June 07, 2010. The conversation afterwards went something like this:
Brown Rabbit: What kind of sandwich do you want?
The Judge: A ham sandwich.
Brown Rabbit: You're a rabbit. Rabbits don't eat meat.
The Judge: Well, evil rabbits do.
Anyhow, multi-factor balancing tests require a judge to weigh a number of different factors against each other. Copyright law's fair use test is one example of this. The good news about a multi-factor balancing test is that it awards the judge a lot of discretion. The bad news is that it awards the judge a lot of discretion.
In contrast to the bright-line categorical tests that formalists like Justice Scalia favor, multi-factor balancing tests tend to be much more indeterminate. For example, suppose our test for determining whether or not a bird is a duck is that we weigh (1) whether it walks like a duck, (2) whether it swims like a duck, and (3) whether it quacks like a duck. Suppose also that we come across a bird that kinda walks like a duck and sorta quacks like a duck but most certainly does not swim like a duck. One approach to this is that there are two factors in favor of finding the duck versus one against. Two is greater than one; ergo, it's a duck. Another approach is that since it only kinda sorta meets criteria one and three, we weigh those less heavily than criteria two, and find it's not a duck. Still another approach is to hold that regardless of how well it meets criteria one and two, the quintessential characteristic of a duck is that it quacks, so we always weigh criteria three more heavily than one and two. In this case, that means we have a duck.

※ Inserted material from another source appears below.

First-principles data

Task: estimate the PBEsol result for a (110)-oriented surface of Ca₂PtPd (Fm3̄m) (9.7 Å thick layer).
Answer: vacuum work function 3.1 eV

Task: estimate the PBEsol result for Cu-site Se (SeCu) (site 1 of 3) in Cu₃Mo₂O₉ (P1̄) (on 1 of 6 sublattice sites).
Answer: DOS within ~0.4 eV of E_F 0.236 states/eV per atom, spin polarization around the Fermi energy -34.07 %, net magnetic moment of the simulation cell (spin only) 2.993 μ_B and highest spin moment of any atom 0.484 μ_B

You might respond that the real problem with the above example isn't that there's a multi-factor balancing test, but that there're no guidelines for how to balance the factors. Or that the factors themselves are indeterminate (i.e. to know whether or not something quacks like a duck, you need to have some sense of what a duck already is, but if you already have that, why do you need a test to figure out whether or not something's a duck?). Nevertheless, multi-factor balancing tests have a reputation (among law students at least) of suffering from both of these problems and for being indeterminate.
When you have an indeterminate test, the fear is that the judge might simply decide to make a ruling based on how tasty a sandwich is. That's pretty unlikely, as even if the law itself is flexible, judges are ultimately subject to other constraints (e.g. they probably don't want to be known as the "evil sammich judge"), but generally, people who fear judicial activism will push for narrower constraints.